Why Charlton’s schools need a car-free day every day

Parking outside the new Our Lady of Grace school
February 2017: Parents’ parking causing problems outside Our Lady of Grace school

Last month, schools in Charlton and across the borough of Greenwich took part in the STARS Car-Free Day, which saw roads closed outside schools. It’s an attempt to highlight the problems caused by parents driving their children to school – and to persuade them that leaving the car at home makes life easier for everyone. Local father Nathan Hughes says this should be more than a one-off token gesture.

“My lungs feel better already,” was my note to Ben Murphy, traffic officer for Greenwich Council. I said the same to local councillors, who were on show, along with our supportive local MP as he passed by.

Of course, you need the reason why. Whilst checking my son’s school bag one evening I found a short note titled ‘STARS project’, which informed my wife and I that Friday was a walking to school day and that the roads surrounding his particular primary school and a number of others in the borough were to be closed for a period of time throughout the day and afternoon.

We set off for school as normal that morning and found an obvious reduction in both traffic and the sometimes overlooked noise.

There were children playing games in the roads which the schools had organised (cycling, rowing machines, hopscotch, and more) and a noticeable excitement in the body language of the children. The headteachers thanked us for walking – a statement which really made me laugh.

As many parents know, the catchment areas of schools these days – and probably always have been – can be summed up as “if you you don’t live within walking distance to the school, you won’t get in”.

With this being the case, why is that so many parents or carers decide to continually drive their young to school on a daily basis?

I would suggest the investment in our public transport these days has become exceptional. It is frequent and reliable – although many would choose to dispute that – and the added benefit of tracking it through smartphone apps mean we are constantly updated.

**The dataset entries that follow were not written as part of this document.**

orthorhombic CoFe [Imma, #74] by DFT (LDA) (remark: doubtful: it includes the strain energy of another functional's geometry) → formation energy 0.04 eV/atom
rhombohedral LiCo₃Fe₃Si₂Ge₂ [R3m, #160] by WC (remark: doubtful: it includes the strain energy of another functional's geometry) → formation energy -0.31 eV/atom
monoclinic NbAsP [Cm, #8] by DFT (LDA) (remark: doubtful: it includes the strain energy of another functional's geometry) → formation energy -0.68 eV/atom
rhombohedral Al₂O₃ [R-3, #148] by DFT-PBE (remark: doubtful: it includes the strain energy of another functional's geometry) → formation energy -2.88 eV/atom [lab value: Al2O3 (corundum, R-3c): formation enthalpy -1675.7 kJ/mol, or -3.4735 eV/atom (single crystal, 298.15 K, combustion calorimetry)]
ThCd2 [P6/mmm] by r2SCAN+SOC (remark: doubtful: it includes the strain energy of another functional's geometry) → formation energy -0.21 eV/atom
LaSH [P4/nmm] by r2SCAN+SOC (remark: doubtful: it includes the strain energy of another functional's geometry) → formation energy -1.81 eV/atom
hexagonal BiPd [P6₃/mmc, #194] by PW91 (remark: doubtful: it includes the strain energy of another functional's geometry) → formation energy -0.28 eV/atom
triclinic ZnCdSn₂As₂P₂ [P1, #1] by WC (remark: doubtful: it includes the strain energy of another functional's geometry) → formation energy -0.13 eV/atom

## Sb2Te3 [R-3m], sheet, 1 layer
PBE+D3 results
electron affinity: 4.1 eV

## Hf2ZrTiS8, sheet
DFT (r2SCAN) results
formation energy: -1.7 eV per atom

## HfS2, neutral Hf vacancy in a sheet, 36-atom cell
hybrid DFT (HSE06) results
remark: doubtful: the step to a band edge, which was taken from another method's bands, may not hold here
work function: 6.8 eV

## CsRbAu2Se2 [Amm2]
DFT (PBE) results
hole mass (harmonic mean over directions): 0.861 m_e

## InGa2AlO6 [R3], neutral Al-on-In antisite, 40-atom cell, from the pure elements
MACE-MPA-0+D3(BJ) (machine-learned potential) results
formation energy: -3.3 eV

## hafnium trisulphide [P2₁/m, No. 11], atomically thin sheet, 2-layer slab
DFT (PBEsol) results
ionization potential: 5.9 eV

## MgCd [Amm2]
DFT (PBEsol) results
density of states within about 0.4 eV of the Fermi level: 0.273 states/eV per atom
Drude plasma energy (mean over directions): 5.432 eV
resistivity times mean free path, ρλ (mean over directions): 15.42 10⁻¹⁶ Ω m²

## YGa3 [P63/mmc], (0001) surface, 6.8 Å film
DFT (PBEsol) results
remark: doubtful
density of states within about 0.2 eV of the Fermi level: 0.420 states/eV per atom

## SnAu₂Ag₄In₅ [Cm, No. 8]
DFT (r2SCAN) results
formation energy: 0.0 eV per atom

## ordered Al₀.₅In₀.₅N [R3m, No. 160]
rev-vdW-DF2 results
hole mass (harmonic mean over directions): 0.352 m_e

## Si3GeO8 [P1]
DFT (PBEsol) results
highest zone-centre vibration of the computed cell: 1158 cm⁻¹
energy of mixing from SiO2 and GeO2 in the P1 structure: 5.347 meV/atom

## cassiterite (tin(IV) oxide), (100) surface plane, thickness t = 7.2 Å
PBE+D3 results
electron affinity: 6.9 eV
lab value: SnO2 (P42/mnm): electron affinity = 4.8 eV

## SnGe₂SeTe₂ [P3m1, No. 156], sulfur dopant on a selenium site, 1 out of 4
PW91 results
remark: doubtful: it includes the strain energy of another functional's geometry
substitution energy: 0.1 eV

## CdSnSb₂ [P3m1, No. 156], (11-20) surface plane, thickness t = 4.6 Å
DFT (PBEsol) results
electron affinity: 4.1 eV

## orthorhombic palladium monogermanide, (010) surface plane, thickness t = 5.3 Å
DFT (PBE) results
work function: 4.5 eV

## YPdGe [F-43m, No. 216], (110) surface plane, thickness t = 9.1 Å
DFT (r2SCAN) results
remark: doubtful
density of states within about 0.2 eV of the Fermi level: 0.409 states/eV per atom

I put the driving to school down to laziness rather than a necessity.

Possible reasons why:

  • Moving further out as soon as the child has been allocated a school place, taking advantage of maximised property prices
  • “I need to make other drop-offs”
  • “I won’t get to work on time”

On the first point, this means some families are denying children living in close proximity to their closest school a place, thus making them travel further afield and having a detrimental impact on the immediate community. This just isn’t right.

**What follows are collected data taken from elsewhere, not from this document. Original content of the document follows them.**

First-principles data

1. Rb3TlO3 (#14), holes: r2SCAN + SOC (remark: The holes are so heavy that they may hop rather than move in bands, which the calculation assumes) thermoelectric power at 900 K and a carrier density of 1e+18 cm⁻³ 886 μV K⁻¹, thermoelectric power at 900 K and a carrier density of 1e+19 cm⁻³ 689 μV K⁻¹, thermoelectric power at 900 K and a carrier density of 1e+20 cm⁻³ 491 μV K⁻¹, thermoelectric power at 900 K and a carrier density of 1e+21 cm⁻³ 293 μV K⁻¹
2. CsAg(NO3)2 (C2/m), electrons: r2SCAN + SOC thermoelectric power at 900 K and a carrier density of 1e+18 cm⁻³ -796 μV K⁻¹, thermoelectric power at 900 K and a carrier density of 1e+19 cm⁻³ -597 μV K⁻¹, thermoelectric power at 900 K and a carrier density of 1e+20 cm⁻³ -399 μV K⁻¹, thermoelectric power at 900 K and a carrier density of 1e+21 cm⁻³ -199 μV K⁻¹
3. ordered In0.5Al0.5Sb (#160), electrons: HSE06 + SOC thermoelectric power at 900 K and a carrier density of 1e+18 cm⁻³ -567 μV K⁻¹, thermoelectric power at 900 K and a carrier density of 1e+19 cm⁻³ -379 μV K⁻¹, thermoelectric power at 900 K and a carrier density of 1e+20 cm⁻³ -210 μV K⁻¹, thermoelectric power at 900 K and a carrier density of 1e+21 cm⁻³ -99 μV K⁻¹
4. ordered GeTe0.5Se0.5 (#166), electrons: r2SCAN + SOC (remark: The undoped crystal's own electrons and holes change the coefficient by 10 μV/K or more up to 10¹⁸ per cm³ at 300 K, up to 10¹⁹ at 600 K and up to 10²⁰ at 900 K, and the second set's often at heavier doping and lower temperature too. Those values, of which some even have their sign reversed, hang on the gap, and on giving electrons and holes the same relaxation time. r2SCAN usually makes a gap too narrow. HSE06 gives these bands a gap of 0.44 eV) thermoelectric power at 900 K and a carrier density of 1e+18 cm⁻³ 33 μV K⁻¹, thermoelectric power at 900 K and a carrier density of 1e+19 cm⁻³ -87 μV K⁻¹, thermoelectric power at 900 K and a carrier density of 1e+20 cm⁻³ -341 μV K⁻¹, thermoelectric power at 900 K and a carrier density of 1e+21 cm⁻³ -204 μV K⁻¹
5. KSbP2S6 (#4), holes: HSE06 + SOC thermoelectric power at 900 K and a carrier density of 1e+18 cm⁻³ 779 μV K⁻¹, thermoelectric power at 900 K and a carrier density of 1e+19 cm⁻³ 581 μV K⁻¹, thermoelectric power at 900 K and a carrier density of 1e+20 cm⁻³ 384 μV K⁻¹, thermoelectric power at 900 K and a carrier density of 1e+21 cm⁻³ 195 μV K⁻¹
6. ZrPtGe (Pnma), holes: r2SCAN + SOC (remark: The undoped crystal's own electrons and holes change the coefficient by 10 μV/K or more up to 10²⁰ per cm³ at 300 K, up to 10²¹ at 600 K and up to 10²¹ at 900 K, and the second set's often at heavier doping and lower temperature too. Those values, of which some even have their sign reversed, hang on the overlap, and on giving electrons and holes the same relaxation time. HSE06 gives these bands no gap) thermoelectric power at 900 K and a carrier density of 1e+18 cm⁻³ -21 μV K⁻¹, thermoelectric power at 900 K and a carrier density of 1e+19 cm⁻³ -20 μV K⁻¹, thermoelectric power at 900 K and a carrier density of 1e+20 cm⁻³ -10 μV K⁻¹, thermoelectric power at 900 K and a carrier density of 1e+21 cm⁻³ 63 μV K⁻¹
7. BaTiSe3 (#194), holes: HSE06 + SOC thermoelectric power at 900 K and a carrier density of 1e+18 cm⁻³ -11 μV K⁻¹, thermoelectric power at 900 K and a carrier density of 1e+19 cm⁻³ -7 μV K⁻¹, thermoelectric power at 900 K and a carrier density of 1e+20 cm⁻³ 30 μV K⁻¹, thermoelectric power at 900 K and a carrier density of 1e+21 cm⁻³ 134 μV K⁻¹
8. Na(H3PO4)(HSO4) (#4), electrons: HSE06 + SOC thermoelectric power at 900 K and a carrier density of 1e+18 cm⁻³ -553 μV K⁻¹, thermoelectric power at 900 K and a carrier density of 1e+19 cm⁻³ -356 μV K⁻¹, thermoelectric power at 900 K and a carrier density of 1e+20 cm⁻³ -171 μV K⁻¹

Our borough’s primary education system has an abundance of excellent, enthusiastic, passionate teachers that have turned our schools into arguably some of the best in the country, making the options ever more attractive.

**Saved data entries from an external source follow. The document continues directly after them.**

formula  case  functional  calculated bandgap energy [eV]
L11 PtCu  -0.5% uniaxial strain along [11-20]  AM05  0.00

Calculated properties

formula & space group & case & functional & remark & result \\
\hline
tetragonal Ti$_2$Ru$_3$Ga & P4/mmm & - & r²SCAN+SOC & - & density of states within about 0.2 eV of the Fermi energy 0.381 states/eV per atom \\
(110) tetragonal Y$_2$HfP$_3$ surface & I4/mmm & 13.6-Å-thick slab & DFT-PBEsol & - & density of states within about 0.2 eV of the Fermi energy 0.264 states/eV per atom \\
Ni3AuZn2 & P4/mmm & (110) surface, 7.9 Å film & DFT-PBEsol & - & density of states within about 0.2 eV of the Fermi energy 0.510 states/eV per atom \\
trigonal LaIrCoO$_6$ & P312 & - & DFT-r2SCAN & - & density of states within about 0.2 eV of the Fermi energy 0.147 states/eV per atom; spin polarization around the Fermi energy 0.11 %; highest spin moment of any atom 1.140 Bohr magnetons \\
trigonal Nb$_3$CrAl$_2$C$_2$ & P3m1 & - & DFT-HSE06 & - & density of states within about 0.2 eV of the Fermi energy 0.297 states/eV per atom \\
(110) tetragonal V$_5$Ir$_4$Pt surface & P4/mmm & 7.7-Å-thick slab & DFT-r2SCAN & - & density of states within about 0.2 eV of the Fermi energy 1.214 states/eV per atom \\
Hf2Zr2TiN5 & I4mm & (110) surface, 6.7 Å film & DFT-r2SCAN & - & density of states within about 0.2 eV of the Fermi energy 0.359 states/eV per atom \\
(100) tetragonal ScRhPtIn surface & I-4m2 & 8.5-Å-thick slab & DFT-PBEsol & - & density of states within about 0.2 eV of the Fermi energy 0.441 states/eV per atom \\
(100) tetragonal LaRuNiGa$_2$ surface & P4/nmm & 8.7-Å-thick slab & DFT-PBEsol & doubtful & density of states within about 0.2 eV of the Fermi energy 0.650 states/eV per atom \\
Ti3VC2Sb2 & P3m1 & (11-20) surface, 6.4 Å film & DFT (LDA) & - & density of states within about 0.2 eV of the Fermi energy 0.630 states/eV per atom \\
Mg3RhCu2 & - & (110) film, about 9 Å thick, with Ag for the outermost Mg & HSEsol & doubtful & density of states within about 0.2 eV of the Fermi energy 0.277 states/eV per atom \\
Cu8In & I4/mmm & - & DFT-PBEsol & - & density of states within about 0.2 eV of the Fermi energy 0.319 states/eV per atom \\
DFT results

We ran r2SCAN+rVV10 on BiSr2SbO6 (R-3, no. 148) (remark: doubtful: it includes the strain energy of another functional's geometry) and found that its energy relative to the composition-weighted average of SrBiO3 and SrSbO3 in their R-3 forms is -148.5 meV per atom.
Calculated properties

- In7Pd3 (Im-3m), Bi atom occupying a Pd lattice site, 1/12 substitution: r²SCAN (remark: doubtful) substitution energy 2.84 eV
- Au3Sb2 (Ibam), Ga atom occupying a Sb lattice site, 1/12 substitution: SOGGA11 (remark: doubtful: it includes the strain energy of another functional's geometry) substitution energy -0.16 eV
- MgHg3Se4 (P-43m), Bi substituting for Se, 1 in 16: HSE (remark: doubtful: it includes the strain energy of another functional's geometry) substitution energy 2.51 eV
- cubic HfO7V2 (Pa-3), Ge atom occupying a vanadium lattice site, 1/8 substitution: GGA-PBEsol (remark: doubtful: two programs disagree under PBEsol) substitution energy 5.08 eV
- InNi4Zr (F-43m), Au atom occupying a Ni lattice site, 1/16 substitution: r²SCAN substitution energy 0.46 eV
- MgFe6P4 (P-6m2), As substituting for P (6-fold site), 1 in 12: DFT-LDA (remark: doubtful: it includes the strain energy of another functional's geometry) substitution energy 1.25 eV
- Cu2GeTe4Zn (I-4), Na atom occupying a Cu lattice site (site 2 of 2), 1/8 substitution: r²SCAN substitution energy -0.87 eV
- CaScZn4 (F-43m), Lu atom occupying a Sc lattice site, 1/4 substitution: rMS-RPBEl substitution energy 0.03 eV
- graphite (C) (P63/mmc), S substituting for C (site 1 of 2), 1 in 48: r2SCAN+rVV10 (remark: doubtful: the cell's symmetry or starting geometry may have kept it from a lower structure) substitution energy 5.40 eV
- Mg3Zr4 (P63/m), Sn substituting for Mg, 1 in 12: r²SCAN substitution energy -1.15 eV
- Ge2Sc5Te2 (Cmce), Si atom occupying a Ge lattice site, 1/8 substitution: PET-OMat-S (machine-learned potential) substitution energy 0.10 eV
- L12 Rh3V, Mo atom occupying a Rh lattice site, 1/24 substitution: OFR2 (remark: doubtful: it includes the strain energy of another functional's geometry) substitution energy 0.66 eV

Positive impact and suggestions/ideas:

  • Local retired residents might like to get involved by supporting/marshalling the school roads
  • Local businesses. There’s an opportunity here to grow our community, as some of the local shops might find a way to promote their businesses through pop-up shops before and after school.

We all like to think we have an interest in the environment. But we choose to ignore the easiest thing to do and one that would make a huge difference. School run traffic has been chaotic and at times unsustainable for local residents, some of whom adjust their schedules around the inconvenience of the double parking.

Let’s start making a real difference to those little lungs. It could also help the older ones too. School by school, class by class, year by year, we could make a positive change – just like the one our teachers have made to an increasingly popular borough.

It shouldn’t just be be a one-off poster to stick to the school gates, it needs to be embraced and properly implemented.